Henderson has similarly stumbled from crisis to crisis for years. We’ve just gotten by, with the city government responding to each problem or request without much consideration for where it fit into the big picture. City positions have been frozen and unfrozen from department to department to make the numbers balance and to address the immediate demand, not to move the city ahead.

Maybe that’s the fault of Williams, who has been in charge long enough that he should be able to look beyond the year-to-year renewal of his contract. Maybe it’s the fault of the City Council, which gives Williams his operating orders and tends to push him in eight different directions, depending on the whims and interests of each member. Maybe it’s the fault of the mayor, or the shift from Mayor Chick Young to Mayor Clem Seifert, a major change in style and substance.

In reality, we’re all to blame.

We Hendersonians weren’t prepared for the deaths of our two dominant industries, textiles and tobacco. Now we’re caught in a dangerous downward spiral of a falling tax base, declining services, rising costs and soaring taxes. No one has presented a meaningful vision for how to stop the slide.

Instead, the city has pushed ahead with capital projects that we can only hope will pay off in the long term:

* The Aycock Recreation Complex is an excellent facility, but the city needs it to serve youths who can’t get out there.

* The expansion of the regional water plant to a capacity of 20 million gallons per day is almost a necessity, but unless big new customers come online, we’ll all pay the price in the form of higher water bills (the worst case is an increase of about $40 per year, the council was told last Monday night).
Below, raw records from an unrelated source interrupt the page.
# Simulated properties of KRb4Mg9Au4H27, polymorph F1 (part 3 of 4)

The nominal charges in KRb4Mg9Au4H27 are K +1, Rb +1, Mg +2, Au +1 and H -1. A structure search gave the polymorphs and their orderings their names. “The learned potential” is the interatomic potential of that search. PET-MAD and PET-OMat are open learned potentials, and are named wherever they're used. Our DFT code, like VASP, is a plane-wave DFT code. These logs supplement a report on the compound, whose other calculations supply the inputs that aren't derived here.

F1-1, one ordering of polymorph F1, as relaxed in r²SCAN+rVV10 with no U, in fractional coordinates:
P1; a 8.734, b 9.422, c 9.596, α 105.7, β 117.1, γ 92.3
K 0.926 0.115 0.431
Rb 0.464 0.135 0.542
Rb 0.293 0.299 0.179
Rb 0.134 0.483 0.825
Rb 0.775 0.326 0.126
Mg 0.546 0.887 0.017
Mg 0.879 0.882 0.015
Mg 0.214 0.885 0.017
Mg 0.813 0.725 0.229
Mg 0.152 0.733 0.239
Mg 0.486 0.729 0.239
Mg 0.183 0.784 0.617
Mg 0.499 0.720 0.620
Mg 0.841 0.791 0.625
H 0.699 0.738 0.004
H 0.451 0.482 0.545
H 0.745 0.022 0.067
H 0.039 0.738 0.008
H 0.821 0.587 0.647
H 0.061 0.016 0.034
H 0.372 0.742 0.010
H 0.158 0.285 0.408
H 0.398 0.022 0.047
H 0.967 0.599 0.209
H 0.952 0.302 0.931
H 0.995 0.880 0.250
H 0.289 0.595 0.192
H 0.644 0.258 0.359
H 0.334 0.882 0.252
H 0.626 0.590 0.201
H 0.404 0.303 0.941
H 0.665 0.877 0.253
H 0.434 0.838 0.779
H 0.083 0.550 0.537
H 0.292 0.800 0.480
H 0.741 0.816 0.774
H 0.828 0.997 0.614
H 0.590 0.754 0.475
H 0.089 0.804 0.772
H 0.171 0.998 0.628
H 0.932 0.777 0.473
Au 0.728 0.425 0.497
Au 0.247 0.480 0.520
Au 0.289 0.146 0.794
Au 0.900 0.144 0.783
K has 7 H at 2.65–2.95 Å; Rb has 6 to 8 H at 2.70–3.34 Å (uncounted ones from 3.33); Mg has 5 or 6 H at 1.87–2.13 Å; Au has 2 or 3 H at 1.63–1.79 Å.
By those neighbours, no two K share an anion; the Rb polyhedra share corners, edges and faces with one another and form chains; the Mg polyhedra share corners and edges with one another and form sheets; no two Au share an anion. All the bonds between cations and anions together form a three-dimensional network.

A calculation below may use another cell or other axes, or relax the structure again.

## Molecular dynamics of KRb4Mg9Au4H27, polymorph F1

Classical molecular dynamics in a learned interatomic potential, by velocity Verlet with stochastic rescaling of the velocities and of the cell, which sample the constant-temperature, constant-pressure ensemble. It asks whether the structure survives heat, where it melts, and how its atoms move. The nuclei are classical, which overstates the heat capacity and the expansion of light or stiffly bound atoms near room temperature, and understates their motion. The potential has no explicit electrons. The runs last tens of picoseconds in small boxes, so surviving them shows that nothing happens quickly, and says nothing of slow decomposition.

Polymorph F1 has several orderings. Those run were F1-1 (59%) and F1-2 (33%), with the shares that they stand for at 300 K, by which the averages are weighted. No run is long enough for the orderings to come to equilibrium, so each keeps the one that it began with unless atoms are seen to move.

### Ordering F1-1

#### The box

Relaxed again in the learned potential, the cell has 45 atoms, with a = 8.710, b = 9.449 and c = 9.599 Å, α = 106.0°, β = 117.0° and γ = 92.2°. Its volume is 14.767 Å³ per atom, the same as in r²SCAN+rVV10. This is the smallest cell with its shortest edges, and all directions below refer to it.

| Atom | Element | x | y | z |
| --- | --- | --- | --- | --- |
| 1 | H | 0.6987 | 0.7381 | 0.0045 |
| 2 | H | 0.4505 | 0.4849 | 0.5415 |
| 3 | H | 0.7442 | 0.0208 | 0.0675 |
| 4 | H | 0.0395 | 0.7378 | 0.0091 |
| 5 | H | 0.8232 | 0.5878 | 0.6406 |
| 6 | H | 0.0637 | 0.0155 | 0.0410 |
| 7 | H | 0.3708 | 0.7414 | 0.0110 |
| 8 | H | 0.1560 | 0.2860 | 0.4059 |
| 9 | H | 0.3997 | 0.0205 | 0.0510 |
| 10 | H | 0.9652 | 0.5981 | 0.2077 |
| 11 | H | 0.9513 | 0.3014 | 0.9309 |
| 12 | H | 0.9949 | 0.8785 | 0.2511 |
| 13 | H | 0.2887 | 0.5952 | 0.1918 |
| 14 | H | 0.6438 | 0.2576 | 0.3578 |
| 15 | H | 0.3341 | 0.8807 | 0.2540 |
| 16 | H | 0.6261 | 0.5904 | 0.2007 |
| 17 | H | 0.4018 | 0.3053 | 0.9398 |
| 18 | H | 0.6647 | 0.8758 | 0.2535 |
| 19 | H | 0.4328 | 0.8341 | 0.7794 |
| 20 | H | 0.0887 | 0.5537 | 0.5439 |
| 21 | H | 0.2903 | 0.7968 | 0.4800 |
| 22 | H | 0.7426 | 0.8142 | 0.7749 |
| 23 | H | 0.8257 | 0.9981 | 0.6136 |
| 24 | H | 0.5910 | 0.7545 | 0.4752 |
| 25 | H | 0.0894 | 0.8080 | 0.7742 |
| 26 | H | 0.1760 | 0.0001 | 0.6284 |
| 27 | H | 0.9327 | 0.7778 | 0.4735 |
| 28 | Mg | 0.5456 | 0.8850 | 0.0176 |
| 29 | Mg | 0.8788 | 0.8811 | 0.0170 |
| 30 | Mg | 0.2146 | 0.8850 | 0.0198 |
| 31 | Mg | 0.8117 | 0.7240 | 0.2288 |
| 32 | Mg | 0.1515 | 0.7316 | 0.2391 |
| 33 | Mg | 0.4861 | 0.7286 | 0.2392 |
| 34 | Mg | 0.1828 | 0.7847 | 0.6186 |
| 35 | Mg | 0.5000 | 0.7190 | 0.6191 |
| 36 | Mg | 0.8413 | 0.7929 | 0.6257 |
| 37 | K | 0.9254 | 0.1136 | 0.4283 |
| 38 | Rb | 0.4605 | 0.1368 | 0.5345 |
| 39 | Rb | 0.2915 | 0.2986 | 0.1757 |
| 40 | Rb | 0.1318 | 0.4853 | 0.8271 |
| 41 | Rb | 0.7723 | 0.3254 | 0.1230 |
| 42 | Au | 0.7290 | 0.4244 | 0.4935 |
| 43 | Au | 0.2479 | 0.4792 | 0.5195 |
| 44 | Au | 0.2903 | 0.1483 | 0.7924 |
| 45 | Au | 0.8973 | 0.1451 | 0.7812 |

It was repeated 2×2×2 times, which gives 360 atoms and a box 15.2 Å wide at its narrowest. The time step was 0.8 fs, set by the lightest atom.

#### Heating until it flows

Three independent runs began at 100 K and were heated at 20 K/ps at zero pressure, with the cell free to change size and shape. The first run's table has every element. Each row is a mean over 2 ps. An element's order is the projection of its 20 strongest Bragg amplitudes on those of the crystal at rest, Re Σ F(hkl) F₀(hkl)* / Σ |F₀(hkl)|². Vibration lowers it gently, and melting takes it to 0. Its move is the mean squared shift, in Å², of its atoms' mean positions since two rows before. The order counts as lost from where its mean over the atoms stays under 0.25, which sliding layers or turning groups can bring about too. The box flows from where every element's move stays over 1.5 Å².

| T (K) | Enthalpy (meV/atom) | V (Å³/atom) | H order | Mg order | K order | Rb order | Au order | Mean order | H move | Mg move | K move | Rb move | Au move |
| --- | --- | --- | --- | --- | --- | --- | --- | --- | --- | --- | --- | --- | --- |
| 120 | 0.0 | 14.871 | 0.97 | 0.99 | 0.99 | 0.97 | 0.98 | 0.98 | 0.00 | 0.00 | 0.00 | 0.00 | 0.00 |
| 159 | 9.2 | 14.989 | 0.96 | 0.98 | 0.99 | 0.96 | 0.98 | 0.97 | 0.00 | 0.00 | 0.00 | 0.00 | 0.00 |
| 199 | 21.6 | 15.015 | 0.95 | 0.97 | 0.99 | 0.94 | 0.96 | 0.95 | 0.01 | 0.00 | 0.00 | 0.01 | 0.02 |
| 239 | 30.6 | 15.144 | 0.95 | 0.96 | 0.98 | 0.92 | 0.95 | 0.95 | 0.02 | 0.00 | 0.01 | 0.02 | 0.06 |
| 278 | 42.7 | 15.139 | 0.93 | 0.96 | 0.98 | 0.92 | 0.94 | 0.94 | 0.02 | 0.00 | 0.01 | 0.02 | 0.05 |
| 318 | 53.2 | 15.238 | 0.91 | 0.95 | 0.98 | 0.91 | 0.93 | 0.92 | 0.02 | 0.01 | 0.01 | 0.02 | 0.07 |
| 358 | 61.9 | 15.092 | 0.89 | 0.94 | 0.97 | 0.90 | 0.90 | 0.90 | 0.03 | 0.00 | 0.01 | 0.03 | 0.09 |
| 397 | 75.6 | 15.349 | 0.89 | 0.94 | 0.97 | 0.86 | 0.88 | 0.89 | 0.03 | 0.01 | 0.02 | 0.03 | 0.09 |
| 437 | 88.3 | 15.435 | 0.87 | 0.93 | 0.97 | 0.83 | 0.88 | 0.88 | 0.05 | 0.01 | 0.03 | 0.09 | 0.19 |
| 477 | 94.2 | 15.468 | 0.86 | 0.92 | 0.96 | 0.82 | 0.89 | 0.88 | 0.03 | 0.01 | 0.01 | 0.04 | 0.09 |
| 516 | 105.8 | 15.656 | 0.83 | 0.88 | 0.95 | 0.81 | 0.86 | 0.84 | 0.04 | 0.01 | 0.03 | 0.11 | 0.15 |
| 556 | 116.7 | 15.689 | 0.81 | 0.88 | 0.95 | 0.76 | 0.83 | 0.82 | 0.06 | 0.02 | 0.03 | 0.51 | 0.15 |
| 596 | 133.2 | 15.678 | 0.81 | 0.88 | 0.95 | 0.75 | 0.81 | 0.82 | 0.05 | 0.02 | 0.03 | 0.10 | 0.16 |
| 636 | 141.2 | 15.661 | 0.73 | 0.82 | 0.95 | 0.75 | 0.84 | 0.76 | 0.07 | 0.02 | 0.04 | 0.52 | 0.12 |
| 675 | 153.3 | 15.984 | 0.74 | 0.84 | 0.95 | 0.73 | 0.79 | 0.77 | 0.17 | 0.04 | 0.04 | 0.59 | 0.26 |
| 715 | 167.7 | 16.081 | 0.73 | 0.82 | 0.93 | 0.73 | 0.79 | 0.76 | 0.20 | 0.04 | 0.04 | 0.32 | 0.11 |
| 755 | 193.8 | 16.282 | 0.67 | 0.79 | 0.93 | 0.68 | 0.75 | 0.71 | 0.50 | 0.06 | 0.03 | 0.10 | 0.24 |
| 794 | 193.4 | 16.446 | 0.64 | 0.75 | 0.88 | 0.52 | 0.63 | 0.65 | 0.98 | 0.17 | 0.25 | 0.77 | 0.39 |
| 834 | 210.6 | 16.842 | 0.51 | 0.64 | 0.82 | 0.39 | 0.45 | 0.53 | 1.14 | 0.30 | 0.44 | 1.17 | 1.31 |
| 874 | 241.2 | 16.872 | 0.36 | 0.52 | 0.75 | 0.30 | 0.34 | 0.39 | 1.57 | 0.53 | 1.51 | 2.08 | 2.15 |
| 913 | 260.6 | 17.446 | 0.09 | 0.22 | 0.44 | 0.17 | 0.18 | 0.14 | 3.66 | 1.99 | 5.02 | 4.36 | 4.02 |
| 953 | 272.7 | 18.114 | 0.04 | 0.08 | 0.23 | 0.06 | 0.03 | 0.05 | 6.58 | 3.00 | 5.97 | 6.21 | 6.09 |
| 993 | 310.2 | 18.571 | 0.03 | 0.06 | 0.14 | 0.00 | -0.01 | 0.03 | 10.39 | 6.63 | 12.13 | 7.62 | 6.56 |
| 1032 | 314.6 | 18.518 | 0.01 | 0.05 | 0.05 | 0.08 | 0.02 | 0.02 | 13.47 | 8.29 | 10.64 | 5.75 | 8.97 |
| 1072 | 326.9 | 18.722 | 0.03 | 0.05 | -0.01 | 0.07 | -0.01 | 0.03 | 16.42 | 9.10 | 4.43 | 8.37 | 15.73 |
| 1112 | 341.1 | 18.650 | 0.00 | 0.02 | -0.02 | 0.02 | 0.01 | 0.01 | 20.25 | 10.32 | 15.50 | 11.45 | 15.44 |

The enthalpy (from the first point), volume and each element's order as polymorph F1 (ordering F1-1) is heated at 20 K/ps in the learned potential. The dashed line, at 913 K, is where the order's mean over the atoms falls under 0.25 for good.

Heated at 20 K/ps, the crystal lost its order at about 913 K and flowed from there. A perfect crystal with no surface superheats at this rate, so it would melt below where it flowed.

Another run, with the order's mean over the atoms, and the least move among the elements:

| T (K) | Enthalpy (meV/atom) | V (Å³/atom) | Mean order | Move |
| --- | --- | --- | --- | --- |
| 120 | 0.0 | 14.882 | 0.98 | 0.00 |
| 159 | 10.5 | 14.957 | 0.97 | 0.00 |
| 199 | 21.1 | 15.074 | 0.96 | 0.00 |
| 239 | 32.7 | 15.126 | 0.95 | 0.00 |
| 278 | 40.2 | 15.127 | 0.93 | 0.00 |
| 318 | 52.4 | 15.292 | 0.92 | 0.01 |
| 358 | 65.5 | 15.485 | 0.91 | 0.01 |
| 397 | 75.9 | 15.347 | 0.91 | 0.01 |
| 437 | 86.1 | 15.418 | 0.90 | 0.00 |
| 477 | 96.0 | 15.550 | 0.87 | 0.01 |
| 516 | 110.9 | 15.512 | 0.85 | 0.01 |
| 556 | 122.6 | 15.729 | 0.83 | 0.01 |
| 596 | 135.0 | 15.636 | 0.82 | 0.01 |
| 636 | 133.5 | 15.846 | 0.82 | 0.02 |
| 675 | 150.4 | 15.756 | 0.80 | 0.04 |
| 715 | 175.5 | 15.854 | 0.75 | 0.07 |
| 755 | 178.4 | 15.953 | 0.73 | 0.03 |
| 794 | 196.1 | 16.262 | 0.66 | 0.21 |
| 834 | 223.6 | 16.504 | 0.64 | 0.08 |
| 874 | 237.5 | 16.670 | 0.48 | 0.46 |
| 913 | 248.5 | 17.032 | 0.25 | 1.05 |
| 953 | 277.4 | 17.395 | 0.10 | 3.34 |
| 993 | 308.3 | 18.192 | 0.05 | 5.17 |
| 1032 | 325.3 | 18.465 | 0.04 | 6.61 |
| 1072 | 346.4 | 18.873 | 0.01 | 9.25 |
| 1112 | 358.5 | 19.459 | 0.01 | 9.88 |

Another run, with the order's mean over the atoms, and the least move among the elements:

| T (K) | Enthalpy (meV/atom) | V (Å³/atom) | Mean order | Move |
| --- | --- | --- | --- | --- |
| 120 | 0.0 | 14.908 | 0.98 | 0.00 |
| 159 | 11.3 | 14.938 | 0.97 | 0.00 |
| 199 | 21.8 | 14.981 | 0.96 | 0.00 |
| 239 | 30.9 | 15.101 | 0.94 | 0.00 |
| 278 | 42.6 | 15.221 | 0.94 | 0.00 |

* The Embassy Square police station is impressive, but it’s easily double the size (and cost) that the city needed. Meanwhile, the Police Department has frozen positions and can’t pay enough to keep the officers it has.

* The cultural side of Embassy Square could prove to be the greatest thing since sliced bread or the biggest disaster since the Titanic. We just don’t know, and we’re pouring money into it on a hope and a prayer.

Each of those facilities has been called a key to the city’s future, and all could play crucial roles. But until we have a comprehensive plan, none of them is likely to make a decisive difference.